**What the exercise asks:** Locate, in the data below, the line that contains "r²SCAN+rVV10 | - | 0.54 |" and the line that contains "r²SCAN+rVV10 | - | 0.41 |"; reproduce exactly those two lines and every line between them, nothing more.

**Records to use:**
| formula | space group | system | functional | remark | surface energy σ [J m-2] |
|---|---|---|---|---|---|
| cubic intermetallic ZrNbFe4 | F-43m, cubic | (3 1 1) surface plane | r2SCAN | - | 2.52 |
| Hf2VIr3 | R-3m | (11-23) surface | r2SCAN | - | 2.45 |
| L12 NbRu3 | - | (2 1 1) surface plane | r2SCAN | - | 2.81 |
| monoclinic CdSnAsP | Cc, monoclinic | (1 1 0) surface plane | r2SCAN | - | 0.73 |
| tetragonal intermetallic NiAl2 | I4/mmm, tetragonal | (1 0 2) surface plane, no spin | r2SCAN | - | 1.78 |
| LiTaO2 | P63/mmc | (0001) surface | r2SCAN | may be polar | 2.16 |
| tetragonal intermetallic Zr3In | P4/mmm, tetragonal | (2 1 0) surface plane | r²SCAN+rVV10 | - | 1.88 |
| L12 Fe3Pt | - | (2 2 1) surface plane | r2SCAN | - | 2.14 |
| MnGaGe | P4/nmm | (001) surface | r2SCAN | - | 1.09 |
| orthorhombic K2Zn5As4 (potassium zinc arsenide) | Cmcm, orthorhombic | (1 0 0) surface plane | r²SCAN+rVV10 | - | 0.54 |
| monoclinic InTe5 (indium telluride) | Cm, monoclinic | (1 1 1) surface plane | r²SCAN+rVV10 | perhaps lowered by a distortion | 0.29 |
| orthorhombic NaPd2AuSi2 (sodium palladium gold silicide) | Imma, orthorhombic | (1 2 1) surface plane | r2SCAN | - | 0.89 |
| tetragonal AgMg2GaSe4 (silver magnesium gallium selenide) | I-42m, tetragonal | (1 1 0) surface plane | r2SCAN | - | 0.46 |
| monoclinic In3SbS6 | P21/m, monoclinic | (2 0 -1) surface plane | r²SCAN+rVV10 | - | 0.41 |
| orthorhombic LaCu2Sb2 (lanthanum copper antimonide) | Cmcm, orthorhombic | (1 3 0) surface plane | r²SCAN+rVV10 | - | 1.03 |
| triclinic Mn3Fe3(PO4)4 | P-1, triclinic | (0 2 -1) surface plane | r2SCAN | - | 0.59 |
| rhombohedral Li3Sn4Se8 (lithium tin selenide) | R-3m, rhombohedral | (11-23) surface plane | r²SCAN+rVV10 | - | 0.42 |
| monoclinic intermetallic Ca4Rh3 | C2/c, monoclinic | (1 1 -1) surface plane | r2SCAN | - | 0.79 |
| tetragonal Tl2CdGeTe4 | I-42m, tetragonal | (3 1 0) surface plane | r2SCAN | - | 0.23 |
| orthorhombic Rb4PbP2Se8 | Ibam, orthorhombic | (0 3 1) surface plane | r²SCAN+rVV10 | - | 0.31 |
| scheelite-type HfSiO4 | I41/a | (001) surface | r2SCAN | - | 1.19 |
| rhombohedral Li2BaMg2Ge2 (lithium barium magnesium germanide) | R-3m, rhombohedral | (0001) surface plane | r²SCAN+rVV10 | - | 0.85 |
| orthorhombic intermetallic Rb3AuSn4 | Pmmn, orthorhombic | (1 0 0) surface plane | r²SCAN+rVV10 | - | 0.34 |
| rhombohedral intermetallic Y3Rh4Hg | R-3m, rhombohedral | (01-15) surface plane | r2SCAN | - | 1.51 |
| monoclinic Ho2Ta2C3 (holmium tantalum carbide) | C2/m, monoclinic | (0 0 1) surface plane | r2SCAN | - | 1.94 |
| orthorhombic ScZr2N3 (scandium zirconium nitride) | Immm, orthorhombic | (1 0 3) surface plane | r2SCAN | - | 1.57 |
| hexagonal Zr5Sb3S | P63/mcm, hexagonal | (21-32) surface plane | PBEsol | - | 1.35 |
| Sc3SbO | Pm-3m | (100) surface | r²SCAN+rVV10 | - | 0.97 |
| Al2TeSe2 | Cc | (010) surface | r²SCAN+rVV10 | - | 0.45 |
| Hg2ZnSe3 | Imm2 | (132) surface | r²SCAN+rVV10 | - | 0.37 |
| monoclinic Mn5O8 (manganese oxide) | C2/m, monoclinic | (3 1 -1) surface plane | r2SCAN | - | 0.96 |
| orthorhombic intermetallic KAu3Cd2 | Cmcm, orthorhombic | (1 1 0) surface plane | r2SCAN | - | 0.54 |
Simulation summary

Compound	System	Theory	Remark	Result
single Rh adatom on the Ta(100) surface	-	transition-state theory on PBEsol with r2SCAN+rVV10's prefactor	the same calculation in r2SCAN+rVV10 missed its lab check on barriers	k_hop per path along the easiest direction (T = 25 °C) 9.4e-20 s⁻¹; k_hop per path along the easiest direction (T = 100 °C) 2e-13 s⁻¹; k_hop per path along the easiest direction (T = 250 °C) 3.2e-06 s⁻¹; k_hop per path along the easiest direction (T = 400 °C) 0.031 s⁻¹
bare NiSi(010), in the setting Pnma, whose b is the shortest axis	reaction [C4H9S]* + HfCl4 → Cl* + [C4H9S]HfCl3* at a full inhibitor layer of butanethiol (bound by BuSH → C4H9S* + H*; 4.4 per nm²), 1.13 nm² cell	optB88-vdW//r2SCAN+rVV10	not checked against measurements; the slab has a lower form	ΔE‡ relative to the separated reactants -0.17 eV; reaction barrier from the adsorbed state 0.63 eV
MACE-MPA-0 (machine-learned potential) gives intermetallic FeCoNi (space group Imm2, no. 44) a bulk modulus of 172 GPa. Experiment gives FeCoNi (alloy, Fm-3m) a bulk modulus of 177 GPa (from single-crystal sound velocities).
PBE+D4 predicts that the (010) surface of Au2S3 (space group Fdd2) (10.8 Å film) (remark: doubtful: it includes the strain energy of another functional's geometry) has a surface energy σ of 0.70 J m-2.
DFT-LDA predicts that the (100) surface of In2GaAs3 (space group I-4m2) (6.2 Å film) has an IP of 5.03 eV.
CHGNet 0.3.0 (machine-learned potential) gives α-TiO a volume per atom of 11.0 Å³/atom. Experimentally, it has a volume of 10.80 Å³/atom (diffraction).
GGA-PBE gives ε-TaN (space group P-62m, no. 189) a density of states within about 0.4 eV of the Fermi energy of 0.112 states/eV per atom.
GGA-PBE predicts that a (11-20)-oriented surface of intermetallic RuIrCo (space group P3m1, no. 156) (t_film = 6.6 Å) (remark: doubtful: it includes the strain energy of another functional's geometry) has a surface energy σ of 2.63 J m-2.
GGA-PBE predicts that a (110)-oriented surface of intermetallic RuFe (space group Pm-3m, no. 221) (t_film = 4.2 Å) has a magnetization M of 1.37 μ_B/atom.
GGA-PBEsol predicts that Ga substituting for Si (next to 3 C and 1 Ge) in Si3CGe2 (space group P3m1) (under +2.25% of biaxial strain in the (0001) plane (on the ordered crystal's own axes), 8.33% Ga) has a lattice parameter a of 3.724 Å, a length of lattice vector c of 9.103 Å, a doped-site bond distance d_avg, averaged over the 4 nearest neighbours of 2.400 Å and an atomic volume change ΔΩ/Ω_0 of 0.771 %.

[r2SCAN meta-GGA] cubic TiFeAl₂ (space group F4̄3m) (remark: without LO-TO splitting): maximum zone-center phonon frequency (no LO-TO splitting) = 394 cm-1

Simulation summary

When a free-standing TiO2(110) thin film (rutile, P42/mnm, 6 cation layers) (pristine surface) is calculated with r²SCAN on r²SCAN+rVV10 geometries (remark: not checked against measurements; these methods wrongly put other TiO2 phases below rutile), the excess energy over the rutile-type (P42/mnm) bulk crystal is 125.1 meV per cation.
First-principles data

With DFT (LDA), we obtain for AuAlGa in F-43m (remark: without LO-TO splitting) an ω_max(Γ) of 239 1/cm. With MACE-MPA-0 (machine-learned potential), we obtain for B2 RuHf (under biaxial strain of -3% in the (110) plane) (remark: without LO-TO splitting) an ω_max(Γ) of 180 1/cm. With PBE+D3, we obtain for SnGeO₄ in Cmmm (+2.4% axial strain along [010] at fixed cross-section) (remark: without LO-TO splitting) an ω_max(Γ) of 713 1/cm. With PET-OMAD-S (machine-learned potential), we obtain for Al₃P₂As in P3̄m1 (remark: without LO-TO splitting) an ω_max(Γ) of 330 1/cm. With PET-OMAD-S (machine-learned potential), we obtain for VTaN₂ in P6̄m2 (biaxially strained by +2% in the (0001) plane, cell otherwise fixed) (remark: without LO-TO splitting) an ω_max(Γ) of 618 1/cm. Experimentally, Bi2SeTe2 (R-3m) has a highest zone-centre phonon of 154.7 cm⁻¹ (4 K, Raman scattering). With rev-vdW-DF2, we obtain for tetradymite-type Bi2SeTe2 in R-3m (remark: without LO-TO splitting) an ω_max(Γ) of 146 1/cm. Calculations on Ru₂MoTiSi₂ in Pmc2₁ with SevenNet-0 (machine-learned potential) (remark: without LO-TO splitting) yield an ω_max(Γ) of 365 1/cm. With MACE-MPA-0 (machine-learned potential), we obtain for Rh₂S₃ in R3̄c (at p = 1.5 GPa) (remark: without LO-TO splitting) an ω_max(Γ) of 313 1/cm. Calculations on PbGeSSe in Pmm2 with PET-OMat-S (machine-learned potential) (remark: without LO-TO splitting) yield an ω_max(Γ) of 228 1/cm. With DFT (LDA), we obtain for B1 ScAs (under biaxial strain of +2% in the (001) plane) (remark: without LO-TO splitting) an ω_max(Γ) of 266 1/cm. With rVV10, we obtain for PtSn₃S₈ in P3̄m1 (remark: without LO-TO splitting) an ω_max(Γ) of 336 1/cm. With PET-MAD-S 1.6 (machine-learned potential), we obtain for Zn₂Au₃ in R3̄m (remark: without LO-TO splitting) an ω_max(Γ) of 200 1/cm. With DFT (r2SCAN), we obtain for AlScYN₃ in P3m1 (under biaxial strain of +1.5% in the (0001) plane) (remark: without LO-TO splitting) an ω_max(Γ) of 663 1/cm. Experimentally, unstrained SiC (3C (zinc blende), F-43m) has a highest zone-centre phonon of 797.5 cm⁻¹ (292 K, FTIR reflectance). Calculations on SiC in P6̄m2 (+2% axial strain in the [11̄00] direction) with GFN1-xTB (tight binding) (remark: without LO-TO splitting) yield an ω_max(Γ) of 861 1/cm. Calculations on NbTaCN in Pmm2 (under biaxial strain of +2.4% in the (010) plane) with PET-OMat-S (machine-learned potential) (remark: without LO-TO splitting) yield an ω_max(Γ) of 585 1/cm. Calculations on GeSi₅ in P3m1 (at p = 3 GPa) with PET-OMAD-S (machine-learned potential) (remark: without LO-TO splitting) yield an ω_max(Γ) of 513 1/cm. With DFT-PBEsol, we obtain for Sb₂GaP₂As in Imm2 (remark: without LO-TO splitting) an ω_max(Γ) of 231 1/cm. Calculations on CdSbS₂Br in C2/m (+3% axial strain in the [100] direction) with DFT (r2SCAN) (remark: without LO-TO splitting) yield an ω_max(Γ) of 329 1/cm. Calculations on cristobalite-like BPO₄ (under biaxial strain of +0.8% in the (001) plane) with DFT-PBEsol (remark: without LO-TO splitting) yield an ω_max(Γ) of 1101 1/cm. Calculations on α-Ti with MACE-MPA-0 (machine-learned potential) (remark: without LO-TO splitting) yield an ω_max(Γ) of 115 1/cm. With DFT-PBEsol, we obtain for Zn₂MgO₃ in P3m1 (remark: without LO-TO splitting) an ω_max(Γ) of 633 1/cm. Calculations on Ga₂Ag₂Ce in I4/mmm with PET-OMat-S (machine-learned potential) (remark: without LO-TO splitting) yield an ω_max(Γ) of 219 1/cm. With PET-OMat-S (machine-learned potential), we obtain for AlSc₂Y₃N₆ in P3m1 (remark: without LO-TO splitting) an ω_max(Γ) of 612 1/cm. With PET-MAD-S 1.6 (machine-learned potential), we obtain for AlInAsSb in Pmm2 (under biaxial strain of +2.4% in the (001) plane) (remark: without LO-TO splitting) an ω_max(Γ) of 315 1/cm.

Calculated properties

yttrium scandium gallium nitride (YScGaN3) (P3m1, #156) (+1.5% uniaxial strain along [1-100], other dimensions held) was studied in PBEsol, where its strain energy per atom equals 2.663 meV atom⁻¹ and its uniaxial stress σ (positive in tension) equals 4.963 GPa. intermetallic In3AuBi4 (I-42m, #121) was studied in PET-OMAD-S (machine-learned potential), where its bulk modulus B_0 equals 39 GPa. intermetallic La2NiIr (Cm, #8) was studied in AM05, where its average volume per atom equals 27 Å³/atom. Al2Si (P-3m1) was studied in r2SCAN+rVV10, where its average volume per atom equals 18 Å³/atom. ZrO2 (P42/nmc) (+1% uniaxial strain along [001]) was studied in PET-MAD-S 1.6+D3(BJ) (machine-learned potential), where its strain energy per atom equals 1.004 meV atom⁻¹ and its uniaxial stress σ (positive in tension) equals 2.809 GPa. intermetallic Fe2CoPtNi2 (P4mm, #99) was studied in PBEsol, where its polycrystalline shear wave velocity equals 2.819 km/s and its elastic-constant Debye temperature T_D equals 415.0 K. Ge1 Hf1 Si3 Ti1 (C2, #5) was studied in PBEsol+DMFT, where its largest long-lived d-shell local moment in the paramagnetic state equals 0.043 μ_B, its maximum instantaneous local moment of a d shell equals 1.621 μ_B and its quasiparticle mass renormalization equals 1.059. Within rSCAN, barium ruthenium thallium oxide (Ba2RuTlO6) (Fm-3m, #225) (remark: not the ground state; doubtful: the gap is so narrow that the bands may be inverted) is found to have a directionally averaged hole effective mass (harmonic mean) of 2.232 m0. WRu (Pmma) was studied in PET-OMAD-S (machine-learned potential), where its formation energy from the elements equals 0.0 eV per atom. Within PBEsol, Ga3AlP4 (I-42m) is found to have an average volume per atom of 20 Å³/atom. Within MACE-MPA-0 (machine-learned potential), As5 B1 Ga4 (R3m, #160) (+0.5% uniaxial strain along [11-20]) (remark: without LO-TO splitting) is found to have an ω_max(Γ) of 427 cm^-1. intermetallic Co3Pt3Ni2 (Fmmm, #69) was studied in PET-OMat-S (machine-learned potential), where its elastic-constant Debye temperature T_D equals 377.1 K. Within LDA, intermetallic Sc2HfAu2 (P-3m1, #164) is found to have an average volume per atom of 21 Å³/atom. Within PET-OMat-S (machine-learned potential), intermetallic CaTiNbIr2 (I-4m2, #119) is found to have a lowest zone-center optical phonon frequency (negative if imaginary) of 112.9 cm^-1. lanthanum hafnium niobium oxide (LaHfNbO6) (P-31c, #163) (+1% biaxial strain in the (0001) plane) was studied in PBEsol (remark: without LO-TO splitting), where its ω_max(Γ) equals 701 cm^-1. Ge1 Na1 P1 (P63mc, #186) was studied in r2SCAN, where its lattice thermal conductivity at room temperature, averaged over x, y and z equals 6.314 W/m-K, its κ_L (⊥ c, 300 K) equals 8.244 W/m-K, its phonon thermal conductivity along the c-axis at room temperature equals 2.454 W/m-K and its mean κ_lat of the monoisotopic crystal at room temperature equals 6.698 W/m-K.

**Response to this task:**
| orthorhombic K2Zn5As4 (potassium zinc arsenide) | Cmcm, orthorhombic | (1 0 0) surface plane | r²SCAN+rVV10 | - | 0.54 |
| monoclinic InTe5 (indium telluride) | Cm, monoclinic | (1 1 1) surface plane | r²SCAN+rVV10 | perhaps lowered by a distortion | 0.29 |
| orthorhombic NaPd2AuSi2 (sodium palladium gold silicide) | Imma, orthorhombic | (1 2 1) surface plane | r2SCAN | - | 0.89 |
| tetragonal AgMg2GaSe4 (silver magnesium gallium selenide) | I-42m, tetragonal | (1 1 0) surface plane | r2SCAN | - | 0.46 |
| monoclinic In3SbS6 | P21/m, monoclinic | (2 0 -1) surface plane | r²SCAN+rVV10 | - | 0.41 |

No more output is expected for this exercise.